Thus, it is that Jesus gives us fair warning at the end of today’s Gospel account. Allow me to repeat the last part:

“Be on guard lest your spirits become bloated with indulgence and drunkenness and worldly care. The great day will suddenly close in on you like a trap. The day I speak of will come upon all who dwell on the face of the earth, so be on the watch. Pray constantly for the strength to escape whatever is in prospect and to stand secure before the Son of Man.”

Stand secure before the Son of Man? How can we stand secure? We will be standing there before Him without our bank accounts, our CPP retirement accounts, our alarm systems, and with no security fences surrounding us. And we will not be looking into the eyes of closed circuit television monitors. No. We will instead be looking into the eyes of the Son of God. His judgment of what we did with our lives will be upon us.

What securities will we have? What securities should we have? All you and I will have at that moment when we face the Son of God will be our memories. It is from them that we will draw up our accounts; it is in them that we will find the records of our lives.
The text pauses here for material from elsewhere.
Calculations on α-B2O3 (+3% strain applied along the [0001] axis) with GLLB-SC (remark: doubtful) yield a hole mass (harmonic mean over directions) of 4.317 m_e.
Calculations on Mn2RhAuSb2 (P-4m2) with HSE yield a density of states within about 0.2 eV of the Fermi level of 0.272 states/eV per atom, a spin polarisation near the Fermi level of 31.60 % and a largest spin moment on one atom of 4.310 μB.
Calculations on PdCo3SiGe3 (Cm, monoclinic) with HSE yield a volume of 13.3 Å³/atom.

                       Lesson

1) We need to prepare ourselves for Christ’s second coming by allowing Jesus to be reborn daily in our lives. Advent gives us time to make this preparation — repenting of and confessing our sins, renewing our lives through prayer, penance, and sharing our blessings with others. In Advent, we also ought to check for what needs to be put right in our lives, to see how we have failed, and to assess the ways in which we can do better.